Furthermore, the Applicants argue that the entities backing the EACOP project, such as Total Energies, China’s National Offshore Oil Corporation, and the Governments of Uganda and Tanzania, failed to carry out thorough and meaningful public engagement and consultation processes and additionally did not conduct comprehensive assessments of both the human rights and climate impacts before initiating the EACOP project.

In 2006, Uganda discovered commercially viable oil reserves in the Albertine Graben region, specifically in the Lake Albert area near Hoima district.

With the cooperation and support of its neighbor, Tanzania, the two governments approved in March 2023 the construction of the $5 billion EACOP project, which is planned to cover a distance of 1,443 kilometers.

The East Africa Crude Oil Pipeline (EACOP) connects the Tilenga and Kingfisher oilfields in western Uganda with the port of Tanga in eastern Tanzania, when completed, the project will be the longest heated crude oil pipeline in the world crossing through 10 districts in Uganda, and 25 districts in Tanzania.

Uganda’s President, Mr. Yoweri Museveni Tibuhaburwa, has often celebrated the oil projects calling a success. He firmly believes that the oil discovery represents a significant catalyst for economic development and will bring benefits to the local communities, but the current reality is a reverse to his statements.

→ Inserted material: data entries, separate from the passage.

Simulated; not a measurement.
{"formula": "AgBr", "space_group": "Fm-3m", "property": "relaxed structure and ground state", "method": {"name": "PBE0", "program": "dft", "in_general": "The crystal is relaxed with density functional theory in a plane-wave PAW code, using PBE0, a hybrid functional with a quarter of exact exchange, with spin. DFT starts from a learned potential's guess (PET-MAD or PET-OMat) where that lies near the starting structure, and from the starting structure too where the guess goes far. A few collinear magnetic orders are tried wherever a moment survives, and the relaxation keeps the starting symmetry unless such an order lowers it. All this is at 0 K, for perfectly ordered crystals, without zero-point energy, spin–orbit coupling, a Hubbard U or long-range dispersion forces. Here r²SCAN relaxes each crystal first and searches its magnetic orders. PBE0 then relaxes it again on a coarser k-mesh, and its energy is corrected to the usual mesh by the change that r²SCAN shows between the two. In HSE06, where we tested it, that leaves an error of about 2 meV per atom in an insulator, and up to 20 in a metal. Where both functionals give a crystal no moments and a gap of over 0.15 eV, and r²SCAN shows that the coarser mesh displaces its structure, that is corrected in the same way."}, "values": {"volume_Å3_per_atom": 24.73, "density_g_per_cm3": 6.3, "formation_energy_eV_per_atom": -0.499, "band_gap_eV": 2.7, "least_direct_gap_eV": 4.36, "magnetic_order": "none"}, "structure": {"cell": {"a": 5.827}, "sites": [["Ag", "4a", 0, 0, 0], ["Br", "4b", 0.5, 0.5, 0.5]], "relaxed_in": "PBE0", "starting_structure": "a measured one from the Crystallography Open Database", "before_relaxation": {"space_group": "Fm-3m", "cell": {"a": 5.772}, "sites": [["Ag", "4a", 0, 0, 0], ["Br", "4b", 0.5, 0.5, 0.5]]}}, "measured": ["Measured at an unlisted temperature: a = 5.772 Å (Hull and Keen, Physical Review B, 1999; COD 9011682). The relaxed volume is 2.9% larger."], "notes_on_the_results": {"notes": ["Relaxed AgBr: space group Fm-3m, 2 atoms in the primitive cell, 24.73 Å³ per atom, 6.30 g/cm³", "Neighbours: Ag has 6 Br at 2.91 Å [AgBr₆ octahedron]. Br has 6 Ag at 2.91 Å.", "Formation energy: −0.499 eV per atom, from fcc Ag (space group Fm-3m) and solid Br₂ (space group Cmce).", "Magnetism: no moments. No lower state with moments came from a search in r²SCAN.", "r²SCAN had relaxed the crystal to 24.20 Å³ per atom.", "Band gap (PBE0): 2.70 eV, indirect, from L to Γ. The least direct gap is 4.36 eV, at Γ. On this structure r²SCAN's gap is 1.29 eV, and its least direct gap is 3.12 eV."]}, "run_times": {"this_calculation": ["r²SCAN single point, 7 runs: from 1 s (2 atoms, 128 k-points, light settings) to 2 s (2 atoms, 9×9×9 k-mesh) on 4 vCPUs, summing to 10 s.", "r²SCAN relaxation (2 atoms, 6×6×6 k-mesh, 4 steps): 4 s on 4 vCPUs (Intel Xeon 6975P-C).", "PBE0 relaxation (2 atoms, 5×5×5 k-mesh, 4 steps): 43 s on 16 vCPUs (Intel Xeon).", "r²SCAN single point with band energies, 3 runs (2 atoms, 6×6×6 k-mesh): from 1 s (bands at 45 k-points) to 1 s (bands at 8 k-points) on 4 vCPUs (Intel Xeon), summing to 3 s.", "PBE0 single point with band energies (2 atoms, 7×7×7 k-mesh, bands at 1 k-point): 6 s on 16 vCPUs (Intel Xeon).", "Together these used 14 vCPU-minutes."]}}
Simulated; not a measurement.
{"formula": "ReTeSCl4", "space_group": "I-4", "property": "refractive index and optical absorption", "method": {"name": "r²SCAN+rVV10 by independent particles, moved to HSE06's gap, without excitons, local fields, phonons or spin–orbit coupling", "program": "dft", "known_error": "In our tests on three crystals of molecules or rare-gas atoms the refractive index was 6 to 9% too high, partly because their relaxed cells are denser than the measured ones."}, "notes": ["If p, d or f levels of Re and Te form a band edge, spin–orbit coupling mixes them, which can brighten a weak or forbidden transition, though not one that parity forbids.", "The onsets rest on HSE06's gap, which is too narrow in such crystals, and leave out excitons, which lower a real edge and so take back much of that error, or reverse it. In our two tests, that gap lay 0.3 and 0.4 eV above the measured edge of absorption.", "The remaining notes are on the crystal's structure and ground state.", "In a crystal of molecules, the gap in r²SCAN+rVV10 was typically 35 to 45% narrower than by G₀W₀ in our tests.", "With spin–orbit coupling a gap in r²SCAN+rVV10 is usually too narrow, so it needn't be nearer the real one than the gap without."], "caution": "Some of these results are doubtful; see the notes after them.", "values": {"refractive_index_at_long_wavelengths": 2.3, "electronic_permittivity": 5.3, "refractive_index_at_589_nm": 2.46, "refractive_index_at_589_nm_by_polarisation": {"across c": 2.48, "along c": 2.41}, "birefringence_at_long_wavelengths": 0.047, "birefringence_at_589_nm": 0.063, "abbe_number": 10, "onset_of_direct_absorption_at_1_per_μm_eV": 3.3, "onset_above_band_gap_eV": 0.0, "onset_of_direct_absorption_at_10_per_μm_eV": 3.33, "direct_absorption_at_589_nm_per_μm": 0, "efficiency_of_an_ideal_solar_cell_0.5_μm_thick_by_direct_absorption_percent": 2.3}, "structure": {"cell": {"a": 10.836, "c": 13}, "sites": [["Re", "8g", 0.0246, 0.1218, 0.0752], ["Te", "8g", 0.1892, 0.3006, 0.133], ["S", "8g", 0.0341, 0.1691, 0.9025], ["Cl", "8g", 0.0469, 0.1461, 0.2623], ["Cl", "8g", 0.0719, 0.6741, 0.0906], ["Cl", "8g", 0.1098, 0.7681, 0.5182], ["Cl", "8g", 0.13, 0.3073, 0.6796]], "relaxed_in": "r²SCAN+rVV10", "starting_structure": "a calculated one from the Materials Project"}, "ground_state": {"method": "r²SCAN+rVV10", "program": "dft", "energy_above_hull_meV_per_atom": 0, "magnetic_order": "none"}, "notes_on_the_results": {"notes": ["Every transition is moved up by 0.66 eV, which makes the least direct gap 3.30 eV, as in HSE06. That is also its band gap.", "The transition across r²SCAN+rVV10's least direct gap, at Γ, is weak: its Kane energy 2|p|²/m is 0.75 eV, as a mean over polarisations (1.1 across c and 0.00 along c). That is summed over the 2 transitions within about 0.03 eV of the lowest. The first transition at that point whose mean Kane energy is 1 eV or more lies 0.34 eV higher. But absorption is strong just above that gap, so the transition across the least direct gap doesn't describe the edge.", "The polarisations' onsets lie close together: their spread, from where one reaches 1 per μm to where all do, is 0.03 eV.", "Up to 10 eV, the mean ε₂, smoothed by 0.1 eV, has peaks of 6.0 at 3.7 eV, 9.1 at 5.5 eV, 4.9 at 7.4 eV and 3.2 at 9.1 eV.", "Spin–orbit coupling, which is left out, narrows the least direct gap by 0.30 eV, and may move the onsets by as much."]}, "run_times": {"this_property": ["HSE06 single point with band energies (28 atoms, 16 k-points, bands at 2 k-points): 44 s on 32 vCPUs (Intel Xeon).", "r²SCAN+rVV10 single point with independent-particle optics (28 atoms, 3×3×3 k-mesh, 286 bands, k·p interpolation between the k-points): 51 s on 16 vCPUs (Intel Xeon).", "r²SCAN+rVV10 single point with independent-particle optics (28 atoms, 3×3×3 k-mesh, 1 k-point for the optics, 79 empty bands): 48 s on 16 vCPUs (Intel Xeon).", "Together these used 50 vCPU-minutes."]}}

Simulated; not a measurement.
{"formula": "LaBS3", "space_group": "C2/m", "property": "elastic stiffness", "method": {"name": "r²SCAN, from the stresses under strains of about 1% with the atoms relaxed, at 0 K", "program": "dft", "known_error": "In our tests of r²SCAN on semiconductors and insulators without moments, the bulk modulus was typically 6% from the measured one (167 crystals), and the shear modulus 4%, mostly too high (57)."}, "notes": ["The constants are the independent ones, in Voigt's notation, with x along a and y in the plane of a and b.", "The first three moduli are a polycrystal's, as Hill's means of Reuss's and Voigt's bounds, and they give the sound speeds and the Debye temperature. The hydrostatic bulk modulus is a single crystal's, in the limit of zero pressure. The minimum conductivity is Cahill's estimate of what vibrations alone would carry in the same solid fully disordered, at high temperature, and isn't the crystal's.", "An elastically stable crystal can still have unstable vibrations.", "The remaining notes are on the crystal's structure and ground state.", "The gap in r²SCAN is typically 20 to 30% too narrow, by our tests."], "caution": "Some of these results are doubtful; see the notes after them.", "structure": {"cell": {"a": 10.349, "b": 8.309, "c": 4.576, "beta": 91.94}, "sites": [["La", "4i", 0.2012, 0, 0.7372], ["B", "4g", 0, 0.3394, 0], ["S", "4i", 0.4025, 0, 0.2108], ["S", "8j", 0.1187, 0.2101, 0.2243]], "relaxed_in": "r²SCAN", "starting_structure": "a calculated one from the Alexandria database"}, "values": {"bulk_modulus_GPa": 64.4, "shear_modulus_GPa": 19.5, "young_modulus_GPa": 53.0, "poisson_ratio": 0.36, "elastically_stable": true, "elastic_constants_GPa": {"C11": 72.5, "C12": 36.3, "C13": 58.5, "C22": 160, "C23": 51.2, "C33": 102, "C44": 35.1, "C55": 44.0, "C66": 4.0, "C15": 16.4, "C25": -0.4, "C35": 14.6, "C46": 6.2}, "density_g_per_cm3": 4.15, "hydrostatic_bulk_modulus_GPa": 59.4, "bulk_modulus_bounds_GPa": [59.4, 69.5], "shear_modulus_bounds_GPa": [9.8, 29.1], "universal_anisotropy_index": 10, "bulk_over_shear_modulus": 3.31, "young_moduli_along_x_y_z_GPa": [36.8, 130, 50.8], "linear_compressibilities_along_x_y_z_per_TPa": [11.5, 2.83, 2.54], "longitudinal_sound_speed_km_per_s": 4.67, "transverse_sound_speed_km_per_s": 2.16, "mean_sound_speed_km_per_s": 2.44, "debye_temperature_K": 269, "minimum_lattice_thermal_conductivity_W_per_m_K": 0.69}, "ground_state": {"method": "r²SCAN", "program": "dft", "energy_above_hull_meV_per_atom": 101, "magnetic_order": "none"}, "notes_on_the_results": {"notes": ["The crystal is so anisotropic that its polycrystal's shear modulus, and what follows from that, is only a rough guide.", "The remaining notes are on the crystal's structure and ground state.", "The crystal lies 101 meV per atom above another structure of this formula, one built by analogy with a form of PrBS₃, in space group Pna2_1."]}, "run_times": {"this_property": ["r²SCAN relaxation in a fixed cell for the elastic constants, 9 runs (10 atoms, 120 k-points): from 5 s (4 steps) to 21 s (5 steps) on 16 vCPUs, summing to 2.2 min."]}}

The EACOP project has triggered significant concerns among communities and civil society groups due to its detrimental impacts on thousands of individuals in Uganda and Tanzania. The most affected have been the Project Affected Persons (PAPs) and human rights activists who stand against the project. Reports have highlighted cases of land grabbing, the displacement of host communities, inadequate compensation, and the troubling trend of harassing and arresting community leaders and rights activists.

It should be remembered that on the 14th of September 2022, the European Union Parliament passed an advisory resolution to suspend the oil pipeline for a year citing disastrous human and environmental rights violations associated with the project.

The resolutions put forth by the European Parliament legislators echo the distressing issues raised by affected communities regarding the oil pipeline project.

In response to the violation of human rights, conventions, and treaties, Civil Societies including Natural Justice, AFIEGO, Centre for Strategic Litigation, and CEFROHT took the pivotal step of approaching the East African Court of Justice to challenge the construction of the EACOP project.